Where the records below reach the line containing "We ran MACE-MPA-0+D3(BJ)", start transcribing, and end with the line containing "Experiment gives KTaO3", exactly and with nothing else added.

Collected data entries
════════════════════

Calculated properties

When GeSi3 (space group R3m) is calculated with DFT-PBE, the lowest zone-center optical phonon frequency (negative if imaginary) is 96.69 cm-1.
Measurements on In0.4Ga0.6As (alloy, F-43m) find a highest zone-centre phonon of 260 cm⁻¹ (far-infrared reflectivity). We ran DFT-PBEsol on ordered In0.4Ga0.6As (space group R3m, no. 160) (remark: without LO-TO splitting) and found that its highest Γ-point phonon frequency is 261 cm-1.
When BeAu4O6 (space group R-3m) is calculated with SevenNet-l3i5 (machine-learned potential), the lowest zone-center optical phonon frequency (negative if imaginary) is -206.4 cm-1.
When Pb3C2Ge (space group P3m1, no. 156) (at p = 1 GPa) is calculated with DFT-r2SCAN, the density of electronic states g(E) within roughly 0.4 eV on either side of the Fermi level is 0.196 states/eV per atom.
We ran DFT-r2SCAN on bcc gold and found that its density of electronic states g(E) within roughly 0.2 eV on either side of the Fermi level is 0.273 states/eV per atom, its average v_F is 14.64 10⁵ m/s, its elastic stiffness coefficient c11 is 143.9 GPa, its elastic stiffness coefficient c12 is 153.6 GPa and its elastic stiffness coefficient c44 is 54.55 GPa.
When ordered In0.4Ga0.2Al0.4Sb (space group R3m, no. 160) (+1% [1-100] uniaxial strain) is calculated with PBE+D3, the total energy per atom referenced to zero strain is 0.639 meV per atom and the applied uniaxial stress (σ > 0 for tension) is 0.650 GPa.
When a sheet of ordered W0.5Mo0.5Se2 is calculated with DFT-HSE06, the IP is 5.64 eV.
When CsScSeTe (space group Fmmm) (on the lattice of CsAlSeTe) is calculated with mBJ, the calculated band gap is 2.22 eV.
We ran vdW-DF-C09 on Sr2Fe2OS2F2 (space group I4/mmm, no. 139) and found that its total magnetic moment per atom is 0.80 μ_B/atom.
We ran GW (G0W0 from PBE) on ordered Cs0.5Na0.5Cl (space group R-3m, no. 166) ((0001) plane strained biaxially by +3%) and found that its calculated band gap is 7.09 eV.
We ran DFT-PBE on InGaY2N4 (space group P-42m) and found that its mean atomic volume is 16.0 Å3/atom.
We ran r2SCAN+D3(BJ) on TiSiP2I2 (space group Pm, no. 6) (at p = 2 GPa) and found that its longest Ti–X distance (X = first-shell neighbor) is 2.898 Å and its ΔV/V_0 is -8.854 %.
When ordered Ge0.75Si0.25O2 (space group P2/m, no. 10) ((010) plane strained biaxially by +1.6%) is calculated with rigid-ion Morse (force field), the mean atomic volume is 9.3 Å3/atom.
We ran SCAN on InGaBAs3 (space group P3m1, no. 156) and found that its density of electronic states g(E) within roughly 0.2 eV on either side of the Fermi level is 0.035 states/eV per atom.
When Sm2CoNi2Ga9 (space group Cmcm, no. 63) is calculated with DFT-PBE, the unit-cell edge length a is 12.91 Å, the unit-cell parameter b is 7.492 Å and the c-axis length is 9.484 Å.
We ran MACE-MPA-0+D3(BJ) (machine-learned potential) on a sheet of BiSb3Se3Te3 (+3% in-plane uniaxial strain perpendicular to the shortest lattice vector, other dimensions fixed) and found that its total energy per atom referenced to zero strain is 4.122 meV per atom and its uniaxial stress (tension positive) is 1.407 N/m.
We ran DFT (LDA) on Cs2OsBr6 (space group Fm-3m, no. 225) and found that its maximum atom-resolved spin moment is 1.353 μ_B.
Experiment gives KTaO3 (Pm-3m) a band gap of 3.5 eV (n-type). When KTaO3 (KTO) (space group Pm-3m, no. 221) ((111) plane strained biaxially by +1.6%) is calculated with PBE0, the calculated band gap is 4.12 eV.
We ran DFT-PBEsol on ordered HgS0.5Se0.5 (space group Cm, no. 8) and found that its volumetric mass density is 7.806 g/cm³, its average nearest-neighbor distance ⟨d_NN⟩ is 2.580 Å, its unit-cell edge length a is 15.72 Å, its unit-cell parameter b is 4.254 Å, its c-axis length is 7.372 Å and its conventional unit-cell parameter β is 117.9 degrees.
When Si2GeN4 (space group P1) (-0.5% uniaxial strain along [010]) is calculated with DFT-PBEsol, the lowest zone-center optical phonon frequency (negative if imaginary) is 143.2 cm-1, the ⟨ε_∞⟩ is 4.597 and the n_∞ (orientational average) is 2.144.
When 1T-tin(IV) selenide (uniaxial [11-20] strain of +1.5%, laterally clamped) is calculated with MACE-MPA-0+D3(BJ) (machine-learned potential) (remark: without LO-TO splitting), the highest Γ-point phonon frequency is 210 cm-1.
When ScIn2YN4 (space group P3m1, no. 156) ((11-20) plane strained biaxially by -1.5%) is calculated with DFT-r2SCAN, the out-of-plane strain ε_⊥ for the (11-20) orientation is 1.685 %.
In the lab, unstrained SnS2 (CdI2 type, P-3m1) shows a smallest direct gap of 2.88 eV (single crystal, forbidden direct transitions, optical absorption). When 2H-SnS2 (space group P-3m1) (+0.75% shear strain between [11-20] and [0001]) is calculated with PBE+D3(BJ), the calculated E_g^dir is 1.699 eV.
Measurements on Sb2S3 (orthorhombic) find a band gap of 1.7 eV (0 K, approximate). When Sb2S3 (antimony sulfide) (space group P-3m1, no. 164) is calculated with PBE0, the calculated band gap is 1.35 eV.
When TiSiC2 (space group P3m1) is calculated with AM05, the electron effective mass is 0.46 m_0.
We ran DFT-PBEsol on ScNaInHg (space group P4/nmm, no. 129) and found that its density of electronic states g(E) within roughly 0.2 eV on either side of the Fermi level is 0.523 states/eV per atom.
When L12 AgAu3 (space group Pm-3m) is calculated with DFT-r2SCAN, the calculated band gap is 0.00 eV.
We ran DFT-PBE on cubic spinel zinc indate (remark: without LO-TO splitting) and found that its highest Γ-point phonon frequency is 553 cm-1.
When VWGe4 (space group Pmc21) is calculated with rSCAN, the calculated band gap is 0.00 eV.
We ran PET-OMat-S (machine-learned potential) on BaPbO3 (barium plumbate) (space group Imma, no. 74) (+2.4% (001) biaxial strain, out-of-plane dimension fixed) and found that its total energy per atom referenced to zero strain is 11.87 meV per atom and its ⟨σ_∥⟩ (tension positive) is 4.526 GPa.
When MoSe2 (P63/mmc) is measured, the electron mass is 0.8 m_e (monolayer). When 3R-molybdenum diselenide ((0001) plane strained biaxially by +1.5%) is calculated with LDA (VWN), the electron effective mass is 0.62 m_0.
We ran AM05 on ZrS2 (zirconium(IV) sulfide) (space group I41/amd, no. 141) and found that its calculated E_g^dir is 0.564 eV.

════════════════════

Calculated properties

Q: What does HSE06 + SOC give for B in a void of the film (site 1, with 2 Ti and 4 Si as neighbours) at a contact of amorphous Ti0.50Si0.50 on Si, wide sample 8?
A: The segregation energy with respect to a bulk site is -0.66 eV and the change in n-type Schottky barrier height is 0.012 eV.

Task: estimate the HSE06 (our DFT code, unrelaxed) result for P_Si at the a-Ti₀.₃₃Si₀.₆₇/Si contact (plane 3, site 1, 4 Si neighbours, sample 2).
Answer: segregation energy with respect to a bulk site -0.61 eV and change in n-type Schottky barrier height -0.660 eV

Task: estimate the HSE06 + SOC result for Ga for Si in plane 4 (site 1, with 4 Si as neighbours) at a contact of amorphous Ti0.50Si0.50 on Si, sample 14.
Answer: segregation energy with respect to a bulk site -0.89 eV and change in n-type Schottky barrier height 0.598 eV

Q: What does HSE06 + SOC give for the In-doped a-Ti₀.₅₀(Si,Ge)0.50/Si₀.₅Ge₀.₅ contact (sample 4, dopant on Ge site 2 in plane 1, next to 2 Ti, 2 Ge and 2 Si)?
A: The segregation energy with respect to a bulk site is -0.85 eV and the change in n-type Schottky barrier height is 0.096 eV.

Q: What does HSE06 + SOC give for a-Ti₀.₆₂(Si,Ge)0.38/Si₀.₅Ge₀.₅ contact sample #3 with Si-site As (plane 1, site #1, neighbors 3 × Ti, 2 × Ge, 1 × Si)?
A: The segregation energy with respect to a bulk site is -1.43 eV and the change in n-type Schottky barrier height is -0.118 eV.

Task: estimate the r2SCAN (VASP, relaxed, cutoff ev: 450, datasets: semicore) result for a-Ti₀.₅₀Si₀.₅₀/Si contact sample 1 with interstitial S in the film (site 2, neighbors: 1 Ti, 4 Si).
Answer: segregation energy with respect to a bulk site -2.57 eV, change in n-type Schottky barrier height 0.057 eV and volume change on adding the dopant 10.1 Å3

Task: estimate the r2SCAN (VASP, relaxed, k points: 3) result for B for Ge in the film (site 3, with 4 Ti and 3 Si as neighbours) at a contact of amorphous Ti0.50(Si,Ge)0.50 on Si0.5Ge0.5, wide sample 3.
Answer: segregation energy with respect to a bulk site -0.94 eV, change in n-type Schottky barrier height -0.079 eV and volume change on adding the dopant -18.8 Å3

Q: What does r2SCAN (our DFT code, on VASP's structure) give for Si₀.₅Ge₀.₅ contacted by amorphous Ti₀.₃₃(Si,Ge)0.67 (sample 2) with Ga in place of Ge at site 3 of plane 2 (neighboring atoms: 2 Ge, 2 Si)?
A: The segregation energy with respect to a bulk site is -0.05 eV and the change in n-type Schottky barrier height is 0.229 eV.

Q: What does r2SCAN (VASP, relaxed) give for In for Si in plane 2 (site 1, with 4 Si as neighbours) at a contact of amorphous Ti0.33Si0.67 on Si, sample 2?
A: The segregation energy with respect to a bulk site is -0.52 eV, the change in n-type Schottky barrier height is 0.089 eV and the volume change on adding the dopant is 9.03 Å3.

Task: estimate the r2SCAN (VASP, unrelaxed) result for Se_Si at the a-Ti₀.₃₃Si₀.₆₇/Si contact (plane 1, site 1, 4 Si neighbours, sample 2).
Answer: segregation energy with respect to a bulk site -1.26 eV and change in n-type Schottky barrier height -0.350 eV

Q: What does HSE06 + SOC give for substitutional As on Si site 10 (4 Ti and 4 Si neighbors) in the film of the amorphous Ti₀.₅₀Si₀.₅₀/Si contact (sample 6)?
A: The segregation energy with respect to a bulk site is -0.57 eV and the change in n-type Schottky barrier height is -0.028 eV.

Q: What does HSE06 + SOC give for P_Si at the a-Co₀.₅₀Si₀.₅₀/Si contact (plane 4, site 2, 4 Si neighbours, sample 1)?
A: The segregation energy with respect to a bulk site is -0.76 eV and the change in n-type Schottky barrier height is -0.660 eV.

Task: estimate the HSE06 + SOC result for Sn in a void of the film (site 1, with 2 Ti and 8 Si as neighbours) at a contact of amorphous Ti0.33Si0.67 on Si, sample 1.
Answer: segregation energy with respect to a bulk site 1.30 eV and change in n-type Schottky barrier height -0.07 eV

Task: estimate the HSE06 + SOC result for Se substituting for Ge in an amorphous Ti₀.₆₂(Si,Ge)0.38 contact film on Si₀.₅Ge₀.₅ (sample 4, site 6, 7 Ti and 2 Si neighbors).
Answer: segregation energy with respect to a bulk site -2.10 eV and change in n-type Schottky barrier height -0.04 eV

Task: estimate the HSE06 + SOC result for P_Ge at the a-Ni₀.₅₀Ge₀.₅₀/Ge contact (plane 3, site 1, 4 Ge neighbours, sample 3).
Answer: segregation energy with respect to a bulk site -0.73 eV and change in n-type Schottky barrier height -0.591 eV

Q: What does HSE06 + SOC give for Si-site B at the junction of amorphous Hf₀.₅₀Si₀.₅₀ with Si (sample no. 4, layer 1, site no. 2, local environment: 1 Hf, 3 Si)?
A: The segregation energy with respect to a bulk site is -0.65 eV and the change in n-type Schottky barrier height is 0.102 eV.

════════════════════

Answer to this exercise →
We ran MACE-MPA-0+D3(BJ) (machine-learned potential) on a sheet of BiSb3Se3Te3 (+3% in-plane uniaxial strain perpendicular to the shortest lattice vector, other dimensions fixed) and found that its total energy per atom referenced to zero strain is 4.122 meV per atom and its uniaxial stress (tension positive) is 1.407 N/m.
We ran DFT (LDA) on Cs2OsBr6 (space group Fm-3m, no. 225) and found that its maximum atom-resolved spin moment is 1.353 μ_B.
Experiment gives KTaO3 (Pm-3m) a band gap of 3.5 eV (n-type). When KTaO3 (KTO) (space group Pm-3m, no. 221) ((111) plane strained biaxially by +1.6%) is calculated with PBE0, the calculated band gap is 4.12 eV.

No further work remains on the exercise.